Is time expressed in seconds or milliseconds? I'm going to assume ms.

So let's say all the time was spent in the context switch between qemu
and kernel, this is a save of (89202 - 80455)/30000 = 0.3 ms per
command?

Thanks!

> This patchset resolves the GitLab issue at
> https://gitlab.com/qemu-project/qemu/-/issues/1578.
>
> Hawkins Jiawei (2):
>   vdpa: rename vhost_vdpa_net_cvq_add()
>   vdpa: send CVQ state load commands in parallel
>
>  net/vhost-vdpa.c | 150 +++++++++++++++++++++++++++++++++++------------
>  1 file changed, 112 insertions(+), 38 deletions(-)
>
> --
> 2.25.1
>
Re: [PATCH 0/2] Send all the SVQ control commands in parallel
Posted by Hawkins Jiawei 1 year ago
On Thu, 20 Apr 2023 at 01:17, Eugenio Perez Martin <eperezma@redhat.com> wrote:
>
> On Wed, Apr 19, 2023 at 1:50 PM Hawkins Jiawei <yin31149@gmail.com> wrote:
> >
> > This patchset allows QEMU to poll and check the device used buffer
> > after sending all SVQ control commands, instead of polling and checking
> > immediately after sending each SVQ control command, so that QEMU can
> > send all the SVQ control commands in parallel, which have better
> > performance improvement.
> >
> > I use vdpa_sim_net to simulate vdpa device, refactor
> > vhost_vdpa_net_load() to call vhost_vdpa_net_load_mac() 30 times,
> > refactor `net_vhost_vdpa_cvq_info.load` to call vhost_vdpa_net_load()
> > 1000 times,
>
> Maybe a little bit too high for real scenarios but it gives us a hint
> for sure :). Maybe it is more realistic to send ~10 or ~100 commands?

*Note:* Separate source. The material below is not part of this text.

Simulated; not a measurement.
{"formula": "YAgSb2", "space_group": "P4/nmm", "property": "electron–phonon coupling and superconductivity", "method": {"name": "Harmonic phonons and their coupling to the electrons by linear response in r²SCAN, without spin–orbit coupling, and then the isotropic Eliashberg equations, with an assumed μ* of 0.13, the conventional value (arXiv:cond-mat/9604124), which we take at the phonons' root mean square energy", "program": "dft", "known_error": "In our tests on 39 superconductors it gave 0.3 to 5.5 times the measured transition temperature, and typically 1.3 times, on 20 its λ was typically 1.5 times the value inferred from experiment, and a few metals that hardly superconduct, or don't, got transitions of up to 12 K."}, "notes": ["The mesh of phonons stands for a supercell 12 Å wide. The electrons' smearing of 0.4 eV, with which the phonons were calculated, can hide a weak charge-density wave. For the sums over the Fermi surface, the phonons and their coupling were interpolated onto a much denser mesh.", "The anisotropic transition temperature is from equations that let the gap vary over the Fermi surface, and follow the density of states away from the Fermi level.", "A transition temperature of zero means that none was found down to 0.1 K."], "caution": "Some of these results are doubtful; see the notes after them.", "values": {"electron_phonon_coupling_lambda": 0.34, "lambda_by_the_element_that_moves": {"Y": 0.09, "Ag": 0.06, "Sb": 0.18}, "three_lowest_branches_share_of_lambda_percent": 13, "most_strongly_coupled_share_of_the_zone_that_gives_half_of_lambda_percent": 37, "superconducting_temperature_K": 0.0, "superconducting_temperature_at_other_mu_star_K": {"0.10": 0.18, "0.16": 0}, "superconducting_temperature_anisotropic_K": 0.17, "sommerfeld_coefficient_with_phonon_enhancement_mJ_per_K2_per_mol_of_formula_units": 3.9, "states_of_both_spins_at_fermi_level_per_eV_per_atom": 0.31, "plasma_energy_eV": 4.6, "root_mean_square_fermi_speed_1e6_m_per_s": 0.81, "coupling_weighted_logarithmic_mean_phonon_energy_meV": 12, "coupling_weighted_root_mean_square_phonon_energy_meV": 14, "lambda_times_mean_square_phonon_energy_meV2": 65, "phonon_energy_below_which_half_of_lambda_lies_meV": 14, "highest_phonon_energy_meV": 20}, "structure": {"origin_choice": 2, "cell": {"a": 4.289, "c": 10.705}, "sites": [["Y", "2c", 0.25, 0.25, 0.2675], ["Ag", "2a", 0.75, 0.25, 0], ["Sb", "2b", 0.75, 0.25, 0.5], ["Sb", "2c", 0.25, 0.25, 0.8197]], "relaxed_in": "r²SCAN", "starting_structure": "a calculated one from the Materials Project"}, "ground_state": {"method": "r²SCAN", "program": "dft", "energy_above_hull_meV_per_atom": 0, "magnetic_order": "none"}, "notes_on_the_results": {"notes": ["The density of states is averaged over much less than 0.1 eV, and a mean over that range differs from it.", "With an eighth of the points on the mesh for the Fermi surface, λ comes out 4% lower. The full mesh's density of states is within 3% of the converged one. There were 2 runs, in which the phonons' mesh, the k-points and the Fermi surface's mesh stood for supercells of the following widths. At 12, 36 and 97 Å, the Fermi surface wasn't well resolved, and λ was 0.32. The run at 12, 36 and 146 Å gave this result. The phonons' own mesh wasn't refined. At q = (0, 0, 0.5), q = (0.5, 0, 0.5) and q = (0.5, 0.5, 0.5) in the reciprocal axes of the cell that is given, where a distortion would double the primitive cell, the phonons are merely interpolated, so an instability there could be missed."]}, "run_times": {"this_property": ["r²SCAN single point, 2 runs (8 atoms): 7 s (64 k-points) and 10 s (432 k-points) on 4 vCPUs (AMD EPYC).", "r²SCAN relaxation (8 atoms, 196 k-points, 2 steps): 9 s on 4 vCPUs (AMD EPYC).", "r²SCAN DFPT electron–phonon coupling with its ground state, Boltzmann resistivity and Eliashberg equations, 2 runs (8 atoms, 216 k-points, 8-point q-mesh): 12 min (13,824-point fine k- and q-mesh) and 16 min (4,096-point fine k- and q-mesh) on 60 vCPUs (AMD EPYC).", "Together these used 28 vCPU-hours."]}}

Yes, it is absolutely too high for real scenarios to call vhost_vdpa_net_load()
1000 times. But considering that the time to execute vhost_vdpa_net_load_mac()
30 times is very short, the result time may be highly unstable and
fluctuate greatly,
 so I call vhost_vdpa_net_load() 1000 times, hoping to get a more stable result.

>
> >  to build a test environment for sending
> > multiple SVQ control commands. Time in monotonic to
> > finish `net_vhost_vdpa_cvq_info.load`:
> >
> >     QEMU                            monotonic time
> > --------------------------------------------------
> > not patched                              89202
> > --------------------------------------------------
> > patched                                  80455
> >
>
> Is time expressed in seconds or milliseconds? I'm going to assume ms.

I got this by calling g_get_monotonic_time(), it should be microseconds
according to [1].

[1]. https://docs.gtk.org/glib/func.get_monotonic_time.html

>
> So let's say all the time was spent in the context switch between qemu
> and kernel, this is a save of (89202 - 80455)/30000 = 0.3 ms per
> command?

Yes, I think it is a save of 0.3 microseconds per command.

Thanks!

>
> Thanks!
>
> > This patchset resolves the GitLab issue at
> > https://gitlab.com/qemu-project/qemu/-/issues/1578.
> >
> > Hawkins Jiawei (2):
> >   vdpa: rename vhost_vdpa_net_cvq_add()
> >   vdpa: send CVQ state load commands in parallel
> >
> >  net/vhost-vdpa.c | 150 +++++++++++++++++++++++++++++++++++------------
> >  1 file changed, 112 insertions(+), 38 deletions(-)
> >
> > --
> > 2.25.1
> >
>